Q: What are your major challenges when travelling by air with your instrument?
I've been travelling domestically and internationally for over thirty years. Overall, airlines are less musician-friendly these days than they used to be and commuters are trying to cram more and more stuff into the overhead bins to avoid the extra baggage check-in fees. 

The days of the airplane closet are gone (except on some international flights) where many a horn, guitar etc., would fly happily amongst the first class garment bags. The sizes of the bins vary greatly from airplane to airplane so there's no consistency in the sizes of the overhead storage space. On top of that, airlines are trying to fill the seats with smaller planes and offer less space.   

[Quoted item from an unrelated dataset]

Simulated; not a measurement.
{"material": "amorphous Mg₅₇Si₂₉Al₁₄ oxide", "family": "silicate, aluminate and oxynitride glasses", "design": {"Al": 14, "Mg": 57, "Sr": 0, "La": 0, "Y": 0, "Sc": 0, "Ta": 0, "Ti": 0, "nitrogen": 0}, "nominal_atomic_percent": {"Mg": 24.15, "Si": 12.29, "Al": 5.93, "O": 57.63}, "method": "One small cell of this glass, which a learned potential quenched from the melt. r²SCAN in the DFT code relaxed the atoms without spin, in a cell whose volume the potential had set, and HSE06 was run on the result. A gap lies between a cell's highest filled and lowest empty levels at Γ, so tail and defect states count. The formation energy is from the elements' crystals and O₂ and N₂ molecules, with no correction. The quench is many orders of magnitude faster than any real melt's, and the glass has no hydrogen or pores, so a deposited film may be denser or lighter. This composition may crystallise or unmix when it is really melted.", "check_against_measurements": "None of these values has been checked against measurements.", "atoms_in_the_cell": {"Al": 4, "Mg": 19, "O": 45, "Si": 10}, "shows_crystalline_order": false, "formation_energy_ev_per_atom": -2.956, "r2scan_gap_ev": 4.314, "hse06_gap_ev": 5.384, "relaxation": {"converged": true, "steps": 5, "energy_change_ev": -0.055, "largest_force_left_ev_per_angstrom": 0.068}, "structure_from_the_learned_potential": {"cubic_cell_side_angstrom": 9.803, "positions_angstrom": {"Al": [[4.472, 8.632, 6.2], [4.821, 0.311, 2.925], [2.195, 9.284, 3.977], [4.181, 6.166, 7.967]], "Mg": [[6.351, 6.003, 5.694], [5.73, 0.676, 8.523], [9.681, 7.247, 4.592], [3.524, 5.666, 0.693], [5.222, 3.674, 3.29], [4.269, 7.058, 3.584], [5.79, 7.957, 0.563], [1.435, 1.449, 9.751], [9.049, 4.085, 4.463], [2.033, 1.269, 6.813], [8.361, 2.272, 2.272], [6.478, 4.767, 9.663], [7.756, 8.821, 6.721], [1.205, 7.291, 1.608], [8.652, 6.575, 0.191], [2.244, 2.314, 2.553], [7.357, 8.998, 3.502], [8.479, 2.079, 8.2], [3.894, 4.072, 5.819]], "O": [[2.45, 3.211, 6.897], [9.713, 1.59, 6.755], [2.536, 7.669, 0.204], [5.59, 2.446, 9.296], [9.068, 7.3, 6.565], [2.777, 6.089, 2.457], [0.898, 3.32, 9.031], [5.41, 8.499, 2.482], [4.557, 9.291, 9.486], [3.586, 8.525, 4.722], [2.979, 3.7, 3.662], [6.068, 7.938, 6.158], [5.071, 6.344, 9.446], [0.315, 5.432, 0.825], [7.719, 4.247, 2.974], [8.055, 4.978, 5.887], [0.517, 5.084, 7.232], [3.235, 5.813, 4.998], [7.251, 9.111, 9.283], [4.482, 0.602, 6.587], [4.871, 4.201, 1.268], [3.067, 0.566, 2.918], [5.74, 5.679, 3.693], [9.43, 8.214, 0.727], [1.081, 8.149, 3.366], [9.102, 2.158, 4.18], [5.313, 2.834, 5.186], [5.934, 0.48, 4.373], [7.96, 5.717, 8.426], [2.207, 0.17, 8.461], [6.908, 1.178, 6.902], [0.497, 2.805, 1.701], [7.978, 0.319, 1.926], [1.378, 0.616, 5.044], [8.262, 3.467, 0.178], [7.96, 7.005, 3.635], [9.345, 0.9, 9.529], [2.798, 5.182, 8.622], [7.063, 6.23, 1.286], [3.075, 2.302, 0.716], [8.661, 9.473, 5.036], [5.059, 5.216, 6.868], [5.302, 1.872, 2.149], [3.553, 7.839, 7.547], [0.724, 5.32, 4.109]], "Si": [[9.566, 1.016, 5.233], [0.001, 3.876, 0.557], [5.726, 1.373, 5.74], [1.704, 4.231, 7.897], [4.661, 2.629, 0.797], [8.842, 5.772, 7.074], [2.318, 5.222, 3.808], [3.135, 8.727, 8.965], [7.177, 5.801, 2.852], [8.52, 9.535, 0.486]]}}, "structure_relaxed_by_dft": {"cubic_cell_side_angstrom": 9.803, "positions_angstrom": {"Al": [[4.465, 8.631, 6.191], [4.824, 0.321, 2.92], [2.205, 9.285, 3.988], [4.182, 6.175, 7.964]], "Mg": [[6.342, 5.97, 5.702], [5.721, 0.66, 8.535], [9.69, 7.243, 4.583], [3.491, 5.675, 0.687], [5.167, 3.672, 3.275], [4.311, 7.059, 3.57], [5.788, 7.976, 0.554], [1.425, 1.459, 9.737], [9.078, 4.092, 4.484], [2.055, 1.272, 6.823], [8.379, 2.267, 2.306], [6.44, 4.803, 9.649], [7.751, 8.804, 6.682], [1.206, 7.31, 1.62], [8.659, 6.562, 0.202], [2.244, 2.319, 2.539], [7.365, 8.989, 3.497], [8.477, 2.085, 8.212], [3.903, 4.072, 5.858]], "O": [[2.442, 3.217, 6.895], [9.702, 1.606, 6.763], [2.521, 7.676, 0.21], [5.58, 2.432, 9.285], [9.064, 7.3, 6.529], [2.796, 6.104, 2.471], [0.899, 3.321, 9.018], [5.433, 8.511, 2.476], [4.53, 9.309, 9.511], [3.604, 8.517, 4.704], [2.986, 3.702, 3.644], [6.056, 7.916, 6.152], [5.047, 6.369, 9.454], [0.309, 5.411, 0.832], [7.774, 4.244, 2.971], [8.058, 4.964, 5.904], [0.515, 5.098, 7.22], [3.273, 5.8, 4.999], [7.232, 9.118, 9.318], [4.46, 0.601, 6.578], [4.851, 4.195, 1.246], [3.063, 0.564, 2.913], [5.756, 5.643, 3.694], [9.411, 8.212, 0.752], [1.074, 8.173, 3.368], [9.161, 2.166, 4.184], [5.298, 2.834, 5.193], [5.938, 0.475, 4.372], [7.949, 5.773, 8.413], [2.19, 0.168, 8.461], [6.891, 1.153, 6.898], [0.486, 2.771, 1.665], [7.992, 0.334, 1.942], [1.389, 0.604, 5.076], [8.254, 3.469, 0.138], [7.968, 6.992, 3.637], [9.337, 0.887, 9.526], [2.797, 5.194, 8.605], [7.064, 6.211, 1.293], [3.073, 2.282, 0.707], [8.658, 9.493, 5.034], [5.083, 5.186, 6.917], [5.282, 1.884, 2.147], [3.568, 7.847, 7.556], [0.753, 5.322, 4.109]], "Si": [[9.578, 1.018, 5.248], [9.791, 3.863, 0.541], [5.711, 1.369, 5.735], [1.697, 4.241, 7.895], [4.655, 2.626, 0.781], [8.84, 5.788, 7.069], [2.344, 5.225, 3.815], [3.122, 8.733, 8.968], [7.196, 5.782, 2.858], [8.511, 9.536, 0.501]]}}, "run_times": ["a learned potential's quench at 7 K/ps in LAMMPS, 4 melts to a run, 4 runs (399 to 401 atoms): 4,291 to 7,283 s each on 4 vCPUs (AMD EPYC).", "a learned potential's quench of 6 small cells in LAMMPS (78 atoms): 343 s on 4 vCPUs (AMD EPYC).", "r²SCAN relaxation, 6 runs (78 to 80 atoms): 10 to 43 s each on 16 vCPUs (AMD EPYC).", "r²SCAN single point, 6 runs (78 to 80 atoms): 7 to 17 s each on 16 vCPUs (AMD EPYC).", "HSE06 single point, 6 runs (78 to 80 atoms): 17 to 48 s each on 16 vCPUs (AMD EPYC, Intel Xeon)."]}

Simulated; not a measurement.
{"formula": "TiZnSn", "space_group": "Amm2", "property": "optical response and colour of a metal", "method": {"name": "r²SCAN", "program": "dft", "known_error": "In our tests on 21 metals, its reflectance near 633 nm missed the measured one by 4 percentage points in the median, but by 19 to 28 in copper, TiN and AuAl₂, and in an earlier test by 38 in VN."}, "notes": ["The spectrum is that of independent particles, without local fields or spin–orbit coupling. The free electrons' damping isn't calculated, but taken as 0.1 eV. The transitions between bands are smeared by 0.1 eV, and their lifetimes, which would smooth peaks and dips, are left out.", "A reflectance is a flat surface's at normal incidence, and the colour is that of its mirror reflection in daylight. They and ε are means over polarisations. The film is free-standing and has that mean ε, and the sunlight is AM1.5G. The sphere is far smaller than the wavelength, and a value for a range is a mean over photon energy. The dip is the lowest clear local minimum from 390 to 750 nm, and its place is only rough.", "The lowest plasmon is taken as the first energy at which ε₁ rises through zero with an ε₂ under 2, or under 5 if that zero is sharp. The strongest peak of energy loss can lie far higher. Over 8 eV ε₁ often grazes zero, so the plasmon can be many eV wide, and another zero could have counted. Its energy hasn't been tested against measurement."], "structure": {"cell": {"a": 4.119, "b": 4.06, "c": 12.694}, "sites": [["Ti", "2a", 0, 0, 0], ["Ti", "2a", 0, 0, 0.3077], ["Zn", "2a", 0, 0, 0.6441], ["Zn", "2b", 0.5, 0, 0.4871], ["Sn", "2b", 0.5, 0, 0.1497], ["Sn", "2b", 0.5, 0, 0.8419]], "relaxed_in": "r²SCAN", "starting_structure": "a calculated one from the Alexandria database"}, "values": {"unscreened_plasma_energy_of_free_electrons_eV": 3.26, "least_unscreened_plasma_energy_over_polarisations_eV": 2.69, "polarisation_of_plasmon_and_onset": "along c", "lowest_plasmon_eV": 15.19, "interband_onset_eV": null, "reflectance_percent": {"450 nm": 45, "550 nm": 52, "633 nm": 54, "650 nm": 53}, "permittivity_at_633_nm": {"ε1": 3.6, "ε2": 23}, "dip_in_reflectance": {"wavelength_nm": 420, "reflectance_percent": 45}, "interband_ε2": {"0.5 eV": 48, "0.75 eV": 36, "1 eV": 32, "1.25 eV": 30, "1.5 eV": 26, "2 eV": 23, "3 eV": 15, "5 eV": 15}, "colour_CIELAB": {"L*": 77, "a*": 1, "b*": 6, "C*": 6}, "sunlight_absorbed_by_an_opaque_piece_percent": 45, "daylight_through_a_10_nm_film_percent": 23, "width_of_hyperbolic_range_eV": 0.0, "absorption_of_a_small_sphere_in_water_um2_per_um3": {"400 to 700 nm": 13, "700 to 1350 nm": 4.7}, "mean_interband_ε2_from_800_to_2500_nm": 33}, "ground_state": {"method": "r²SCAN", "program": "dft", "energy_above_hull_meV_per_atom": 74, "magnetic_order": "none"}, "notes_on_the_results": {"notes": ["The free electrons' plasma energy is 3.26 eV (2.7 along a, 3.4 along b and 3.6 along c). The plasmon is given for light polarised along c, where the crystal conducts best. That polarisation's ε₁ first rises through zero at 0.76 eV, but with an ε₂ of 43 that is too damped to count as a plasmon. The lowest zero that is sharp, or has little loss, is the plasmon at 15.19 eV.", "Up to 8 eV, the mean ε₂ of the transitions between bands has a local peak of 20 at 4.3 eV. For light polarised along c, the ε₂ of the transitions between bands is already over 1 at 0.3 eV, the lowest energy that is looked at, so no onset is given. A clear window, in which it stays under 1 just above the plasmon, is looked for only where the plasmon lies under 5 eV.", "At 633 nm, depending on the polarisation, it reflects 52% along a, 52% along b and 58% along c, a contrast of 6 points.", "The absorption of a small sphere of it in water has no strong, clear peak between 0.5 and 5 eV, but rises to 36 μm² per μm³ by 5 eV. The sphere's plasmon needs ε₁ near −3.5 and a small ε₂.", "From 1.97 eV to 2.53 eV, ε₁ is negative for one polarisation and positive for another, and that is the widest of several such stretches. But to count as hyperbolic it has to be larger in size than ε₂ in both, and no such range is 0.05 eV wide. Within that stretch it comes nearest at 2.24 eV, where ε is 1.6 + 21i along a, 3.0 + 16i along b and −3.1 + 18i along c."]}, "run_times": {"this_property": ["r²SCAN single point with independent-particle optics (6 atoms, 576 k-points, 81 bands, k·p interpolation between the k-points): 2.4 min on 4 vCPUs (Intel Xeon)."]}}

Q: What are some things you can recommend to musicians travelling with their instruments?
 First off, the less bulky and more streamlined your case is the better. And what the case is made of - or reinforced with - needs to be protective but forgiving so as to allow other people's items to have some wiggle room for their luggage to slide against it or on top of it. If you bring a large flight case your less likely to find an open bin unless you are one of the first people on the plane. Even then, when gate agents see a large case they usually insist on hand-checking. 

Ask yourself, are there some things I can take out of the pockets and put in my carry-on bag to make my case more streamlined? A bulky pocket on the outside sometimes tips the balance of you getting your instrument on the plane. You wouldn't think so, but even the illusion of a large bulky object can make a gate agent rigid - to say the least. 

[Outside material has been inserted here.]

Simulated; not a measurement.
{"formula": "C13H23N3O3", "space_group": "P1", "property": "spin–orbit splittings at the band edges", "method": {"name": "r²SCAN with spin–orbit coupling", "program": "dft", "known_error": "In our tests on 11 semiconductors with no atom heavier than tellurium, r²SCAN's split-off energies were typically 5% under the measured ones (in Carrier and Wei, arXiv:cond-mat/0403409), while its gaps are usually too narrow, and its spin splittings have had only one test against measurement (Sakano et al., arXiv:1205.3005)."}, "notes": ["The bands, and so the gap, were made self-consistent with spin–orbit coupling, with no atom moved.", "Coordinates of k are in the reciprocal axes of the conventional cell.", "The remaining notes are on the crystal's structure and ground state.", "In a crystal of molecules, the gap in r²SCAN+rVV10 was typically 35 to 45% narrower than by G₀W₀ in our tests."], "values": {"r²SCAN_gap_without_the_coupling_eV": 4.99, "r²SCAN_gap_with_the_coupling_eV": 4.99, "valence_top_at": "near k = (0.04, −0.38, 0.58)", "conduction_bottom_at": "near k = (0.42, −0.04, 0.04)", "valence_spin_splitting_meV": 2, "conduction_spin_splitting_meV": 0, "conduction_spin_splitting_coefficient_α_eV_Å": "under 0.05"}, "structure": {"cell": {"a": 5.677, "b": 7.832, "c": 9.093, "alpha": 115.34, "beta": 98.61, "gamma": 101.73}, "sites": [["C", "1a", 0, 0, 0], ["C", "1a", -0.0052, 0.877, 0.8143], ["C", "1a", 0.0041, 0.5841, 0.5739], ["C", "1a", 0.0489, 0.5724, 0.8385], ["C", "1a", 0.0238, 0.381, 0.5478], ["C", "1a", 0.1586, 0.4216, 0.7233], ["C", "1a", 0.2683, 0.0694, 0.1102], ["C", "1a", 0.417, 0.7599, 0.3295], ["C", "1a", 0.457, 0.0722, 0.5704], ["C", "1a", 0.5303, 0.5959, 0.2416], ["C", "1a", 0.7536, 0.5659, 0.4714], ["C", "1a", 0.8179, 0.8841, 0.0576], ["C", "1a", 0.9204, 0.1815, 0.0166], ["H", "1a", 0.0427, 0.2708, 0.9775], ["H", "1a", 0.1588, 0.6603, 0.5442], ["H", "1a", 0.1645, 0.6602, 0.968], ["H", "1a", 0.1276, 0.2887, 0.7386], ["H", "1a", 0.1247, 0.3228, 0.4541], ["H", "1a", 0.2819, 0.1756, 0.2398], ["H", "1a", 0.3279, 0.9479, 0.1148], ["H", "1a", 0.2822, 0.0125, 0.5921], ["H", "1a", 0.3989, 0.1427, 0.0631], ["H", "1a", 0.359, 0.4869, 0.7474], ["H", "1a", 0.4239, 0.1576, 0.5051], ["H", "1a", 0.3867, 0.4581, 0.2033], ["H", "1a", 0.5943, 0.1704, 0.6914], ["H", "1a", 0.5615, 0.5994, 0.1271], ["H", "1a", 0.6326, 0.8171, -0.032], ["H", "1a", 0.7208, 0.9107, 0.5332], ["H", "1a", 0.7305, 0.137, 0.9387], ["H", "1a", 0.8002, 0.9861, 0.1802], ["H", "1a", 0.8827, 0.7702, 0.0735], ["H", "1a", 0.9253, 0.2732, 0.1481], ["H", "1a", 0.8647, 0.4982, 0.8411], ["H", "1a", 0.8366, 0.278, 0.5064], ["H", "1a", 0.9252, 0.6594, 0.3228], ["O", "1a", 0.201, 0.7439, 0.2621], ["O", "1a", 0.5584, 0.5147, 0.5054], ["O", "1a", 0.9703, 0.9482, 0.7163], ["N", "1a", 0.0222, 0.6944, 0.7552], ["N", "1a", 0.5568, 0.9152, 0.4744], ["N", "1a", 0.759, 0.6042, 0.3407]], "relaxed_in": "r²SCAN+rVV10", "starting_structure": "a measured one from the Crystallography Open Database"}, "ground_state": {"method": "r²SCAN+rVV10", "program": "dft", "energy_above_hull_meV_per_atom": 111, "magnetic_order": "none"}, "notes_on_the_results": {"notes": ["Without the coupling, neither edge is a threefold level that lies clear of the other bands, so no split-off energy is given.", "Spins at the valence edge: the band's two branches lie 1.7 meV apart. The edge lies 0.181 Å⁻¹ from the zone-boundary point k = (0, 0.5, −0.5), where time reversal makes them meet, and 6.4 meV higher than the band there. That is more than the splitting, so the edge has been moved by something else, and no linear coefficient describes it.", "Spins at the conduction edge: the band's two branches lie within 1 meV of each other. Near the zone-boundary point k = (0.5, 0, 0) they have no splitting that is linear in k, or one with a coefficient under 0.05 eV Å.", "The remaining notes are on the crystal's structure and ground state.", "Its volume ends 8% smaller than in the measured structure from which it began. The calculation leaves out thermal and zero-point expansion."]}, "run_times": {"this_property": ["r²SCAN single point, 2 runs (42 atoms): 8 s (36 k-points) and 21 s (120 k-points) on 16 vCPUs (AMD EPYC).", "r²SCAN single point with band energies, 3 runs (42 atoms, 36 k-points): from 11 s (bands at 15 k-points) to 21 s (bands at 150 k-points) on 16 vCPUs (AMD EPYC), summing to 49 s.", "r²SCAN+SOC single point with band energies (42 atoms, 36 k-points, with a search for the band edges over many further k-points): 83 s on 16 vCPUs (AMD EPYC).", "Together these used 43 vCPU-minutes."]}}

And this may be obvious, but if you are headed to a gig, keep the things you need for the gig on your person. I always travel with my mouthpiece, reeds, stand, strap etc., in my carry on so if my luggage is lost I can still do the gig. So if you are a guitar player, take the extras out of the outside case pockets and carry them if you can.

Q: I suppose it makes sense to board early if you can right?

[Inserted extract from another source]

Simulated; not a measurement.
{"formula": "Ba3W2O9", "space_group": "R-3m", "property": "infrared spectrum", "method": {"name": "r²SCAN, from the harmonic vibrations at Γ and the Born charges", "program": "dft", "known_error": "In our tests of r²SCAN on 200 measured infrared and Raman lines of 41 crystals, half of the frequencies were within 1.6% and nine in ten within 7%, soft ones worst, but no intensity was compared with a measurement."}, "notes": ["By symmetry, the optical modes are 4A1g + 5Eg, seen in Raman spectra alone; 6A2u + 8Eu, seen in infrared spectra alone; and 2A1u + A2g, seen in neither.", "Only a few kinds of bond are examined in naming a mode's motion, so it may also stretch others.", "The lines are at their harmonic, transverse frequencies, and a negative one is imaginary. Stability away from Γ wasn't calculated. Intensities are areas, averaged over directions and for a mole of the formula as it's written. A relative one has the largest as 100, and is null where symmetry forbids the line. Brackets give the direction of the field that is absorbed. Only the main shares of the kinetic energy are given.", "The values leave out spin–orbit coupling.", "The remaining notes are on the crystal's structure and ground state.", "In a wide-gap oxide of Ti, V, Nb, Ta, Mo or W, the gap in r²SCAN is typically 0 to 15% below the measured edge of absorption, by our tests."], "caution": "Some of these results are doubtful; see the notes after them.", "values": {"infrared_active_lines": 14, "strongest_line_cm-1": null, "as_calculated_for_the_unstable_structure": {"strongest_line_cm-1": null, "its_intensity_km_per_mol": null, "total_intensity_km_per_mol": 15543, "highest_polar_longitudinal_frequency_cm-1": 882, "lines": [{"frequency_cm-1": -73, "symmetry": "Eu (⊥ c)", "relative_intensity": 100, "raman_active": false, "kinetic_energy": "O 89%", "motion": "stretches W–O"}, {"frequency_cm-1": 93, "symmetry": "A1g", "relative_intensity": null, "raman_active": true, "kinetic_energy": "Ba 95%"}, {"frequency_cm-1": 98, "symmetry": "A2u (∥ c)", "relative_intensity": 7, "raman_active": false, "kinetic_energy": "Ba 71%, W 16%"}, {"frequency_cm-1": 104, "symmetry": "Eg", "relative_intensity": null, "raman_active": true, "kinetic_energy": "Ba 90%"}, {"frequency_cm-1": 107, "symmetry": "Eu (⊥ c)", "relative_intensity": 0, "raman_active": false, "kinetic_energy": "Ba 82%, W 16%"}, {"frequency_cm-1": 114, "symmetry": "A2u (∥ c)", "relative_intensity": 0, "raman_active": false, "kinetic_energy": "Ba 80%, W 19%"}, {"frequency_cm-1": 132, "symmetry": "Eu (⊥ c)", "relative_intensity": 5, "raman_active": false, "kinetic_energy": "O 74%, Ba 16%"}, {"frequency_cm-1": 134, "symmetry": "A1u", "relative_intensity": null, "raman_active": false, "kinetic_energy": "O 100%"}, {"frequency_cm-1": 140, "symmetry": "Eu (⊥ c)", "relative_intensity": 15, "raman_active": false, "kinetic_energy": "Ba 54%, O 31%"}, {"frequency_cm-1": 157, "symmetry": "Eg", "relative_intensity": null, "raman_active": true, "kinetic_energy": "W 64%, O 26%"}, {"frequency_cm-1": 184, "symmetry": "A2g", "relative_intensity": null, "raman_active": false, "kinetic_energy": "O 100%"}, {"frequency_cm-1": 193, "symmetry": "A1g", "relative_intensity": null, "raman_active": true, "kinetic_energy": "W 85%"}, {"frequency_cm-1": 288, "symmetry": "Eg", "relative_intensity": null, "raman_active": true, "kinetic_energy": "O 86%"}, {"frequency_cm-1": 293, "symmetry": "Eu (⊥ c)", "relative_intensity": 9, "raman_active": false, "kinetic_energy": "O 96%"}, {"frequency_cm-1": 297, "symmetry": "A1u", "relative_intensity": null, "raman_active": false, "kinetic_energy": "O 100%"}, {"frequency_cm-1": 329, "symmetry": "A2u (∥ c)", "relative_intensity": 24, "raman_active": false, "kinetic_energy": "O 76%, W 20%"}, {"frequency_cm-1": 371, "symmetry": "Eg", "relative_intensity": null, "raman_active": true, "kinetic_energy": "O 93%"}, {"frequency_cm-1": 418, "symmetry": "A2u (∥ c)", "relative_intensity": 1, "raman_active": false, "kinetic_energy": "O 100%"}, {"frequency_cm-1": 437, "symmetry": "Eu (⊥ c)", "relative_intensity": 0, "raman_active": false, "kinetic_energy": "O 100%"}, {"frequency_cm-1": 440, "symmetry": "A1g", "relative_intensity": null, "raman_active": true, "kinetic_energy": "O 94%"}, {"frequency_cm-1": 518, "symmetry": "Eu (⊥ c)", "relative_intensity": 12, "raman_active": false, "kinetic_energy": "O 99%", "motion": "stretches W–O"}, {"frequency_cm-1": 590, "symmetry": "A2u (∥ c)", "relative_intensity": 31, "raman_active": false, "kinetic_energy": "O 96%", "motion": "stretches W–O"}, {"frequency_cm-1": 711, "symmetry": "Eg", "relative_intensity": null, "raman_active": true, "kinetic_energy": "O 92%", "motion": "stretches W–O"}, {"frequency_cm-1": 716, "symmetry": "Eu (⊥ c)", "relative_intensity": 54, "raman_active": false, "kinetic_energy": "O 93%", "motion": "stretches W–O"}, {"frequency_cm-1": 864, "symmetry": "A1g", "relative_intensity": null, "raman_active": true, "kinetic_energy": "O 97%", "motion": "stretches W–O"}, {"frequency_cm-1": 868, "symmetry": "A2u (∥ c)", "relative_intensity": 4, "raman_active": false, "kinetic_energy": "O 99%", "motion": "stretches W–O"}]}}, "structure": {"cell": {"a": 5.742, "c": 20.9}, "sites": [["Ba", "3a", 0, 0, 0], ["Ba", "6c", 0, 0, 0.2122], ["W", "6c", 0, 0, 0.3944], ["O", "9e", 0.5, 0, 0], ["O", "18h", 0.1584, 0.8416, 0.5624]], "relaxed_in": "r²SCAN", "starting_structure": "a calculated one from the Open Quantum Materials Database"}, "ground_state": {"method": "r²SCAN", "program": "dft", "energy_above_hull_meV_per_atom": 0, "magnetic_order": "none"}, "notes_on_the_results": {"notes": ["The mode at 73i cm⁻¹ would give the strongest line if its frequency were real. No line or strength counts as a value, since the structure is unstable.", "The Born charges, as means over directions and each element's atoms, are 2.94 for Ba, 6.95 for W and −2.52 for O. A line's dipole needn't follow from the mean Born charges, since their principal values run from 1.82 to 3.26 for Ba and from −5.36 to −1.55 for O.", "An imaginary frequency means that in r²SCAN the crystal would distort along that vibration. Moving the atoms along the vibration at 73i cm⁻¹ would lower the space group to Cm or C2, or further, depending on how its components are combined."]}, "run_times": {"this_property": ["r²SCAN DFPT Γ-point phonons, permittivity and Born charges with their ground state (14 atoms, 4×4×4 k-mesh, further k-points of its own for the field's response): 25 s on 16 vCPUs (AMD EPYC)."]}}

Absolutely. Try to get on the plane early so you know there is bin space available. Be at the airport on time and use all the techniques you can to board when the bins are not full. I have asked on occasion if I can board early and sometimes that works. When it does I offer something in return, like a cup of coffee.

Q: When you are getting ready to enter the plane with your instrument on your back do they sometimes stop you there?

Yes and I say, "I know it looks iffy, but I've never met a bin it wouldn't fit in," (my check-in slogan) "so if you let me try and for some reason it doesn't fit or it's compromising other peoples' space, I will bring it back and have it hand-checked." 

I can't stress this enough: being polite, friendly, helpful and understanding can go a long way.

Q: So now you made it on the airplane. What happens then?

Every now and then I have the same conversation I just had with the gate agent and everyone is amenable. I'm taking responsibility for my horn and not demanding anything of them. 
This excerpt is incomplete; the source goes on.